The grammar file you linked to is a Yacc grammar. Yacc is a parser generator tool that uses the LALR algorithm – no problems with left recursion, almost as general as LR, but needs smaller “state tables” than real LR. LALR has some annoying limitations, but it is currently the most common parsing algorithm in practical use for implementing “real” programming languages.

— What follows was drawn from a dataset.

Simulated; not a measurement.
{"formula": "Mg6Rh5Pt", "space_group": "Immm", "property": "relaxed structure and formation energy", "method": {"name": "r²SCAN", "program": "dft", "known_error": "On alloys and other crystals with few anions or none in our tests, it missed measured formation enthalpies by 0.05 eV per atom and volumes by 1.5% on average. Its competing phases and elements may have used any of our builds. Put on one zero, their energies agreed within 0.13 meV per atom in nine of ten, but about one magnetic run in fifty ended in another state."}, "notes": ["A learned potential took the relaxation's first steps, and DFT finished it. No distortion of lower symmetry was looked for, except any that an order of spins or orbitals brings, so the crystal may be unstable against one.", "The values with spin–orbit coupling rest on a further run, with no atom moved. All the others leave it out.", "The hull is built from a list of measured and predicted phases of these elements, in the same method. Most of those were relaxed by a learned potential and then loosely by DFT, which in a few left the potential's cell as it was.", "In our tests the cohesive energies of 22 transition metals missed by 0.4 eV per atom on average, and a compound carries its elements' errors in proportion.", "The states at the Fermi level are averaged over about 0.1 eV.", "A label such as Mg1 counts that element's sites, in the structure's order.", "The formation energy is relative to hcp Mg, fcc Rh and fcc Pt.", "Our list of phases has no other structure of this formula, so none was compared."], "structure": {"cell": {"a": 4.377, "b": 6.191, "c": 13.131}, "sites": [["Mg", "4g", 0, 0.2458, 0], ["Mg", "8l", 0, 0.2521, 0.3323], ["Rh", "2b", 0, 0.5, 0.5], ["Rh", "4i", 0, 0, 0.1676], ["Rh", "4j", 0.5, 0, 0.3347], ["Pt", "2c", 0.5, 0.5, 0]], "relaxed_in": "r²SCAN", "before_relaxation": {"source": "a calculated one from the Alexandria database", "space_group": "Immm", "cell": {"a": 4.411, "b": 6.24, "c": 13.291}, "sites": [["Mg", "4g", 0, 0.246, 0], ["Mg", "8l", 0, 0.2519, 0.3321], ["Rh", "2b", 0, 0.5, 0.5], ["Rh", "4i", 0, 0, 0.1674], ["Rh", "4j", 0.5, 0, 0.335], ["Pt", "2c", 0.5, 0.5, 0]]}}, "values": {"formation_energy_eV_per_atom": -0.557, "energy_above_hull_meV_per_atom": 0, "cohesive_energy_eV_per_atom": 4.15, "band_gap_eV": 0.0, "states_at_fermi_level_per_eV_per_atom": 0.4, "unenhanced_sommerfeld_coefficient_mJ_per_K2_per_mol_of_atoms": 0.95, "density_g_per_cm3": 7.99, "volume_Å3_per_atom": 14.82, "magnetic_order": "none", "formation_energy_with_spin_orbit_eV_per_atom": -0.548, "band_gap_with_spin_orbit_eV": 0.0, "states_at_fermi_level_with_spin_orbit_per_eV_per_atom": 0.41, "dimensions_of_bonding": 3, "is_polar": false, "nearest_neighbours_Å": {"Mg–Rh": 2.67, "Mg–Pt": 2.7}, "neighbours": {"Mg1": "6 Rh (2 at 2.67 and 4 at 2.68 Å), 2 Pt at 2.70 Å and 6 Mg (1 at 3.04, 4 at 3.10 and 1 at 3.15 Å)", "Mg2": "7 Rh (3 at 2.67, 2 at 2.68 and 2 at 2.69 Å), 1 Pt at 2.70 Å and 6 Mg at 3.07 to 3.12 Å", "Rh1": "8 Mg (4 at 2.67 and 4 at 2.68 Å), 2 Pt at 3.10 Å and 4 Rh at 3.10 Å", "Rh2": "8 Mg (6 at 2.67 and 2 at 2.68 Å) and 6 Rh at 3.10 Å", "Rh3": "8 Mg (4 at 2.68 and 4 at 2.69 Å), 2 Pt at 3.08 Å and 4 Rh at 3.10 Å", "Pt": "8 Mg at 2.70 Å and 6 Rh (4 at 3.08 and 2 at 3.10 Å)"}, "lowest_mixture_of_other_formulas": [{"formula": "MgRh", "space_group": "Pm-3m", "share_of_atoms": 0.5, "formation_energy_eV_per_atom": -0.467, "structure_is_from": "the Materials Project"}, {"formula": "Mg3Rh2Pt", "space_group": "P-3m1", "share_of_atoms": 0.5, "formation_energy_eV_per_atom": -0.649, "structure_is_by_analogy": true}], "energy_above_that_mixture_meV_per_atom": 0}, "notes_on_the_results": {"notes": ["The relaxed crystal is itself among the listed phases, one from Alexandria.", "No lower state came from starting with parallel spins."]}, "run_times": {"relaxation_and_ground_state": ["The learned potential PET-MAD, first guess at the structure, which DFT may not use (12 atoms): 16 s on 4 vCPUs (AMD EPYC).", "r²SCAN single point, 5 runs (12 atoms): from 21 s (200 k-points, light settings) to 51 s (480 k-points) on 4 vCPUs (Intel Xeon), summing to 2.9 min.", "r²SCAN relaxation, 2 runs (12 atoms, 4 steps): 13 s (192 k-points) and 25 s (480 k-points) on 16 vCPUs (Intel Xeon).", "r²SCAN single point with band energies (12 atoms, 243 k-points, bands at 220 k-points): 18 s on 16 vCPUs (Intel Xeon).", "r²SCAN single point with density of states (12 atoms, 135 k-points, 1,080-point k-mesh for the density of states): 17 s on 16 vCPUs (Intel Xeon).", "r²SCAN+SOC single point with density of states (12 atoms, 135 k-points, 1,080-point k-mesh for the density of states): 47 s on 16 vCPUs (Intel Xeon).", "Together these used 45 vCPU-minutes."]}}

Bottom-up algorithms such as LR can parse a broader range of grammars because they decide which alternative to apply after they have seen the appropriate input. Using the Subtraction
example, assume we see the token stream
Number=1 '-' Number=2 '-' Number=3
and have the grammar
Subtraction → Subtraction '-' Number
Subtraction → Number
. I will use a ·
to denote the current position in a rule
initialize the parser. We have an empty token stack, and are at the beginning of all alternatives:
Subtraction → · Subtraction '-' Number
Subtraction → · Number
read token Number=1
. The token stack of the parser is now
| Number=1 |
this completes the rule Subtraction → Number ·
, so we can reduce the right-hand side of the rule to the left-hand side by adding a parse tree fragment to the stack. The token stack is now:
| Subtraction |
| | |
| Number=1 |
read token '-'
. The token stack is
| Subtraction | '-' |
| | | |
| Number=1 | |
we are in the rules
Subtraction → Subtraction '-' · Number
read token Number=2
. The token stack is
| Subtraction | '-' | Number=2 |
| | | | |
| Number=1 | | |
this completes the rule
Subtraction → Subtraction '-' Number ·
so we can reduce to
| Subtraction |
| / | \ |
| Subtraction '-' Number=2 |
| | |
| Number=1 |
and so on for the remaining tokens, until no input tokens are left, and the token stack consists of a single item: the final parse tree.
Recognizing where we are in which rule and whether a rule was completed by this token is generally done by a DFA state machine, which is why we need to calculate state tables from the grammar when constructing the parser.